One reason for the shift is the notion that threat prevention tends to lock systems into individual “fortresses.” While this can be effective for a long stretch of time, determined attacks are eventually able to ferret out the weaknesses in these bunkered systems and gain entry regardless. The nature of hacking and network intrusion is inherently adaptable, so it stands to reason that a static defense can only be effective for a limited time without similar adaptation.
This concern is why threat detection is becoming invaluable in the push against cyber-attacks. While fortified systems can provide some measure of security, the data collected from recognizing potential breach vectors, and thwarting them, is able to be shared across many organizations. This networking of information serves the dual purpose of highlighting potential intrusion methods to watch for, as well as what strategies are most suited to neutralizing the threat if it arises.
Despite this shift in priorities, there are still a host of glaring pain points that will require no small amount of investment by organizations to overcome. One of the most common risks to the health care sector has been password authentication to access protected information. Phishing attacks directed at customers to acquire their log-in credentials have been particularly difficult to overcome, but those issues are steadily being resolved through organizations that are modernizing to use biometric-authentication methods.
According to Gartner, there is a huge need for health care organizations to modernize as the threat of breaches continues to evolve. Nearly 50 percent of health care organizations are predicted to modernize their security efforts by the year 2022, compared to just 10 percent in 2015. In addition to modernizing authentication procedures, these updates are expected to include the aforementioned threat-recognition measures and incident-response techniques.

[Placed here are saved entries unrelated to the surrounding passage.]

MgZn3Se3Te(11-20) [R3m, #160], 8.2 Å film / HSE06 / ionization potential (IP): 6.2 eV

crystal	symmetry	theory	result
Rb2InGaF6	R-3	r²SCAN	occupation n_4p per Rb atom 6.0; occupied Rb 4p band centre relative to the VBM -9.88 eV; occupation n_5s per In atom 1.8; occupied In 5s band centre relative to the VBM -1.30 eV; occupation n_5p per In atom 0.5; occupied In 5p band centre relative to the VBM -4.89 eV
Mg₁₄VZn	P6̄m2, #187	r²SCAN	occupation n_3d per V atom 4.2; E_F-referenced center of mass of the occupied V 3d partial DOS -1.05 eV; occupation n_3d per Zn atom 10; E_F-referenced center of mass of the occupied Zn 3d partial DOS -7.36 eV
Ca₃AuGa₃Sn₂	P6̄2m, #189	r²SCAN	occupation n_5d per Au atom 9.6; E_F-referenced center of mass of the occupied Au 5d partial DOS -5.10 eV; occupation n_4s per Ga atom 1.3; E_F-referenced center of mass of the occupied Ga 4s partial DOS -6.20 eV; occupation n_4p per Ga atom 2.4; E_F-referenced center of mass of the occupied Ga 4p partial DOS -3.14 eV
InVTe3	P21/m	r2SCAN+rVV10	occupation n_5s per In atom 1.2; occupied In 5s band centre relative to the VBM -5.91 eV; occupation n_5p per In atom 1.7; occupation n_3d per V atom 3.8; occupied V 3d band centre relative to the VBM -1.32 eV; occupation n_5s per Te atom 1.8
C16H13CuIN2P	P-1	r2SCAN+rVV10	occupation n_2p per N atom 3.4; occupied N 2p band centre relative to the VBM -5.37 eV; occupation n_1s per H atom 0.7; occupied H 1s band centre relative to the VBM -6.63 eV; occupation n_3d per Cu atom 9.7; occupied Cu 3d band centre relative to the VBM -1.28 eV
allochalcoselite (PbCu₆O₂(SeO₃)₂Cl₅)	-	r2SCAN+U+rVV10	occupation n_6s per Pb atom 1.9; occupied Pb 6s band centre relative to the VBM -6.07 eV; occupation n_6p per Pb atom 0.9; occupied Pb 6p band centre relative to the VBM -3.43 eV; occupation n_3d per Cu atom 9.3; occupied Cu 3d band centre relative to the VBM -3.29 eV
Rb₅ErMo₄O₁₆	P2/c, #13	r²SCAN	occupation n_4p per Rb atom 6.0; occupied Rb 4p band centre relative to the VBM -8.19 eV; occupation n_5d per Er atom 1.1; occupied Er 5d band centre relative to the VBM -2.60 eV; occupation n_4d per Mo atom 3.4; occupied Mo 4d band centre relative to the VBM -3.25 eV
KAl(BH₄)₄	Fddd, #70	r²SCAN	occupation n_1s per H atom 1.0; occupied H 1s band centre relative to the VBM -2.30 eV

| Compound | Symmetry | Functional | Remark | Result |
|---|---|---|---|---|
| InAlSi2 | P4/mmm | SCAN | - | electronic DOS in a window of about ±0.2 eV centered on the Fermi energy 0.434 states/eV per atom; average Fermi velocity 10.21 10⁵ m/s |
| BiRh4Mn4Sb3 | P-43m, #215 | AM05 | doubtful: it includes the strain energy of another functional's geometry | energy relative to the composition-weighted average of MnRhSb and MnRhBi in their F-43m forms 2.151 meV atom⁻¹ |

Co4Nb2O9 [P-3c1], at 600 K by r2SCAN+U => lattice contribution to the thermal conductivity parallel to a 2.6 W/m-K, lattice thermal conductivity along [010] 2.6 W/m-K, phonon thermal conductivity parallel to c 2.5 W/m-K
LiNbO2 [P6_3/mmc], temp. 300 K by DFT (r2SCAN) => phononic part of the thermal conductivity 20 W/m-K, isotopically pure κph 21 W/m-K, lattice thermal conductivity at a grain size of 100 nm 16 W/m-K, lattice thermal diffusivity (D_lat) 6.3 mm²/s, volumetric specific heat at constant volume 3.24 MJ/(m³ K), heat-capacity-weighted anharmonic phonon linewidth as a percentage of frequency 1.6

Simulation summary

formula, symmetry, case, method, remark, distance from iron to the furthest atom in its first coordination sphere [angstrom], volumetric change [%]
FeAl, "Imma, no. 74", pressure: 4 GPa, r2SCAN meta-GGA, "doubtful: the cells may differ in a second way, such as a distortion that only some of them made, so their differences needn't come from the stated change", 3.106, -2.009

formula, case, theory, remark, net Rh growth per cycle (100 °C) [atoms/nm²]
"thermally driven ALD of Rh on Rh(111) with (1,5-cyclooctadiene)(2,4-pentanedionato)rhodium followed by H2O", "doses: 10 Pa for 2 s then 100 Pa for 10 s, with 5 s purges, acac: acetylacetonate, cod: 1,5-cyclooctadiene", a mean-field microkinetic model on r2SCAN+rVV10//rev-vdW-DF2 (worse than guessing on published processes), "this model missed its lab check; the model has no sink for the precursor's carbon, so any that stays limits growth; the slab's lower magnetic state isn't used; no growth of Rh, with solid C favoured; that may be false, as this functional puts deposition too far uphill; not yet steady", 0.00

DFT results

According to PBE+D3(BJ), a (110)-oriented surface of orthorhombic tridymite (SiO2) [C2221] (film thickness 4.4 Å) has an ionization potential of 8.35 eV. Experimentally, SiO2 (amorphous) has an ionisation energy of 9.4 eV. According to WC, the (010) Ge2Sc2SeTe4 surface [Cm] (film thickness 8.6 Å) has an ionization potential of 4.81 eV. At the PBE+D3(BJ) level, a sheet of 3R-MoS2 [R3m] (2 layers) (remark: doubtful) shows an ionization potential of 5.33 eV. In experiments on MoS2 (2H monolayer, P63/mmc), the ionisation energy is 6.02 eV (monolayer, UPS). According to DFT-PBE, the (001) surface of monoclinic HfO2 [P21/c] (10.6 Å film) has an ionization potential of 7.14 eV. At the WC level, a (11-20) film of AlBAs2 (~9 Å slab cut parallel to the {110} planes of the cubic parent structure) shows an ionization potential of 4.93 eV. At the DFT (LDA) level, the (11-20) surface of Al2O3 [R3m] (6.0 Å film) shows an ionization potential of 7.07 eV. According to DFT (LDA), the (11-20) ordered Sn0.25Si0.25Ge0.5 surface [R3m] (d_slab = 8.4 Å, hydrogen termination) has an ionization potential of 4.65 eV. According to DFT-PBEsol, the (110) SnPbS2 surface [P4/mmm] (film thickness 8.8 Å) has an ionization potential of 3.82 eV. According to DFT-r2SCAN, the (10-10) Rb2LiRhCl6 surface [P-3m1] (film thickness 17.9 Å) has an ionization potential of 5.56 eV. At the HSE06@PBE level, a sheet of ε-GaTe [P-6m2] (1 layer thick) shows an ionization potential of 5.64 eV. In experiments on GaTe (C2/m), the ionisation energy is 4.95 eV. According to DFT-HSE06, the (100) surface of BiSbSe3 [Pnma] (17.4 Å film) has an ionization potential of 5.74 eV. At the DFT-PBEsol level, the (010) CdHg2Te3 surface [Imm2] (film thickness 6.9 Å) shows an ionization potential of 5.11 eV. According to r2SCAN+D4, a sheet of Bi3SbS2TeSe3 [Cm] (1 layer thick) (remark: doubtful) has an ionization potential of 6.16 eV. At the DFT-PBEsol level, the (11-20) ordered CdSe0.5Te0.5 surface [P3m1] (film thickness 8.9 Å) shows an ionization potential of 5.59 eV. At the PBEsol+D3(BJ) level, the (11-20) CuPt-type In0.5Ga0.5P surface (film thickness 8.1 Å) shows an ionization potential of 5.35 eV. According to revPBE, the (110) CaYAsS surface [P4/mmm] (film thickness 5.7 Å) has an ionization potential of 4.04 eV.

Simulation summary

Task: estimate the rev-vdW-DF2 result for trigonal NbSnS2Se2 (P3m1, no. 156) (+1.6% equibiaxial strain in (0001)).
Answer: volume per atom 23.3 Å³ per atom

Q: What does r2SCAN give for SrAl2ZrO6 (P4/mmm) (at 8 GPa)?
A: The volume per atom is 9.7 Å³ per atom.

Q: What does MEAM (force field) give for Mn (Fm-3m) (at 6 GPa)?
A: The volume per atom is 12.0 Å³ per atom.
In the lab, Mn (I-43m) at ambient pressure shows a volume of 12.20 Å³/atom (diffraction).

Q: What does PET-OMAD-S (machine-learned potential) give for hexagonal ScTi6Ta (P-6m2, no. 187)?
A: The bulk modulus is 110 GPa.

Q: What does PBEsol give for rhombohedral CSi7 (R3m, no. 160)?
A: The volume per atom is 17.5 Å³ per atom.

Task: estimate the B3LYP result for tetragonal potassium tetrafluoroscandate (I-4m2, no. 119).
Answer: calculated direct gap E_g,dir 8.284 eV

Q: What does PET-MAD-S 1.6 (machine-learned potential) give for BaNiS2 (P4/nmm) (+2% uniaxial strain along [110], other dimensions held)?
A: The energy difference ΔE with respect to the unstrained lattice is 3.913 meV/atom and the longitudinal stress in uniaxial tension (+) or compression (−) is 2.829 GPa.

Q: What does PBEsol give for tetragonal Na2Mg5Sn3 (I4/mmm, no. 139) (+0.75% equibiaxial strain in (001))?
A: The cell parameter a is 4.692 Å, the c is 23.27 Å, the volumetric mass density is 3.396 g/cc, the mean NN distance is 2.985 Å, the shortest Mg–neighbor distance in the first coordination shell is 2.865 Å and the longest Mg bond length in the first coordination shell is 3.554 Å.

Task: estimate the r2SCAN result for Ba2LaSbO6 (R-3) (+2.25% shear strain between [1-100] and [11-20]) (remark: doubtful).
Answer: m_e* 0.63 m0

Task: estimate the PBE+D3(BJ) result for monoclinic SnPtS4 (P2/m, no. 10) (remark: doubtful).
Answer: average high-frequency dielectric constant 12.32 and directionally averaged long-wavelength refractive index 3.511

Q: What does MACE-MPA-0 (machine-learned potential) give for Sr2ZrSnO6 (I4/m) (-1.6% biaxial strain in the (100) plane)?
A: The energy difference ΔE with respect to the unstrained lattice is 6.697 meV/atom and the average in-plane stress (tensile positive) is -4.898 GPa.

Task: estimate the revTPSS result for tetragonal ordered ZnS0.6Se0.4 (I-4m2, no. 119) (remark: doubtful: it includes the strain energy of another functional's geometry).
Answer: E_form -0.68 eV atom⁻¹

Task: estimate the PBEsol result for YAgZnP2 (P3m1) (on the lattice of LaAgZnP2).
Answer: C33 117.4 GPa, C44 24.64 GPa, VRH Poisson's ratio 0.268, longitudinal wave velocity of the polycrystalline aggregate 4.621 km s⁻¹, aggregate shear-wave velocity V_S 2.601 km s⁻¹ and elastic Debye temperature θ_D 316.6 K

Task: estimate the PBE result for cubic MoNiSi (F-43m, no. 216).
Answer: density of states N(E) averaged over approximately E_F ± 0.2 eV 0.980 states/eV per atom, average v_F 2.078 10⁵ m/s, degree of spin polarisation around E_F 22.08 % and maximum atom-resolved spin moment 0.967 μ_B

Q: What does PET-OMat-S (machine-learned potential) give for C54-titanium disilicide?
A: The volume per atom is 14.1 Å³ per atom.
When it is measured, the volume is 14.14 Å³/atom (diffraction).

Task: estimate the PBEsol result for zinc-blende GaN (F-43m) (+1.6% biaxial strain in the (001) plane).
Answer: low-frequency dielectric constant 10.8
In the lab, unstrained GaN (zincblende, F-43m) shows a static permittivity of 9.4 (300 K).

Simulation summary

Calculations on gaseous H2NO (name: aminoxyl radical) with ωB97X-D3(BJ) yield a ZPE correction of 0.728 eV. Calculations on gaseous MoClBr4 (name: tetrabromochloromolybdenum) with ωB97X-D3(BJ) yield a ZPE correction of 0.146 eV, a lowest harmonic vibrational frequency of 9 cm^-1 and a max. harmonic vib. freq. of 486 cm^-1.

Computed values

| formula | symmetry | system | experimental value | method | result |
|---|---|---|---|---|---|
| Zn3P2 | Pn-3m | at 4 GPa | Zn3P2 (tetragonal D5_9 type, P42/nmc) at ambient pressure: density 4.55 g/cm³ | GGA-PBE | a 5.614 Å; density ρ 4.845 g cm⁻³; average nearest-neighbour interatomic distance 2.431 Å |
| Co2B | I4/mcm | +1% biaxial strain in the (001) plane | unstrained Co2B (CuAl2 type, I4/mcm): a = 5.016, c = 4.22 Å (X-ray powder diffraction); unstrained Co2B (I4/mcm): density 8100 kg/m³ | LDA | a 4.919 Å; unit-cell parameter c 4.068 Å; density ρ 8.684 g cm⁻³; average nearest-neighbour interatomic distance 2.079 Å; shortest Co–neighbor distance in the first coordination shell 2.101 Å; maximum distance from Co to its first-shell neighbors 2.600 Å |
| trigonal Cd3Zn3S4Se2 | P3m1, trigonal | - | - | GGA-PBE | a 4.071 Å; unit-cell parameter c 20.20 Å; density ρ 4.694 g cm⁻³; average nearest-neighbour interatomic distance 2.452 Å |
| tetragonal SrPbTi2O6 | I-42m, tetragonal | - | - | GGA-PBEsol | a 5.519 Å; unit-cell parameter c 7.849 Å; density ρ 6.760 g cm⁻³; average nearest-neighbour interatomic distance 2.097 Å; shortest O–neighbor distance in the first coordination shell 1.959 Å; maximum distance from O to its first-shell neighbors 1.962 Å |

Simulation summary

compound & space group & theory & computed E$_g$ (direct) [eV] & observed \\
\hline
rhombohedral ZnGaInO$_4$ & R3m, no. 160 & DFT-LDA & 1.155 & ZnGaInO4 (R-3m): band gap = 3.27 eV (powder, optical gap) \\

First-principles data

## ScAlO3 perovskite (Pnma)
a fit to the RPA's screening (on r²SCAN's bands) results
reciprocal screening length: 1.49 Å⁻¹

## CsCaAl4Ge4 (cesium calcium aluminum germanide) (No. 123), (001) face
PBE results
electron work function: 1.3 eV

## 8 micron thick silicon with a doping level of 3E14/cm³ and containing Se-Ga centers
VASP (PBE, one k-point) results
first defect level relative to the VBM: 0.707 eV
trap depth Ec − Et of the last level: 0.448 eV
dark current density (log10): -16.7 A/cm²

## CaPdPtSi2 (calcium palladium platinum silicide) (No. 107)
r2SCAN results
mean atomic volume: 18 A^3/atom

## threefold vacancy in polar HfO2 at Δμ(O) = −2.1 eV
Our DFT code (r²SCAN, Freysoldt) results
first-electron thermal trap depth below the CBM: 2.23 eV
relaxation energy (1st e⁻): 1.04 eV
E_opt of the first trapped electron: 3.27 eV
E_bind: 0.000 eV

## LiZnVO4 (lithium zinc vanadate) (No. 146)
r²SCAN+U, scaled to measurement results
Eem(Mn²⁺) from r²SCAN+U: 2.17 eV

## GaAs, doped with 10^19.12 cm⁻³ Zn, grown at 1000 °C with anion share 0.45
HSE (33% exact exchange) defect and phase energies in mass action results
log10 dopant solubility [cm^-3]: 20.21
dopant supersaturation: -0.575 eV

## CuI with a CuBr content of 10% and sulfur doping of 10^15.1 cm⁻³, for a growth temperature of 200 °C and an anion share of 0.68
VASP (PBEsol with hybrid band edges) results
log10 of the hole concentration in cm⁻³: 18.38
acceptor ionization energy EA: 0.354 eV
decimal logarithm of the compensation charge density in cm⁻³: 16.75
log10 dopant solubility [cm^-3]: 16.55
dopant supersaturation: -0.0685 eV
Calculated properties

O$_4$SiSn (space group Cmmm, #65) by PBEsol (remark: without LO-TO splitting) => top optical phonon 828 cm-1
Al$_3$MnRh$_2$ (space group P4/mmm, #123), -1.5% (001) biaxial strain by r2SCAN => strain normal to the (001) plane 1.710 %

However, while these objectives are set to reverse the data-breach trends of previous years, they don’t come without their own set of obstacles. While incidents that were caused by password authentications are predicted to decline, instances of cloud-security failures are expected to rise between 2019 and 2023. While the majority of these failures are anticipated to be triggered by customers, the root cause of the issue is believed to stem from a lack of security teams and fresh cybersecurity professionals being trained to fill a growing number of empty positions. The void created by these vacant seats is especially felt as more institutions begin to transition to cloud-based record-keeping.
Gartner Research vice president, Peter Firstbrook, went on the record in a statement concerning the shift to cloud service, “Public cloud is a secure and viable option for many organizations, but keeping it secure is a shared responsibility.” He continued by saying: “Organizations must invest in security skills and governance tools that build the necessary knowledge base to keep up with the rapid pace of cloud development and innovation.”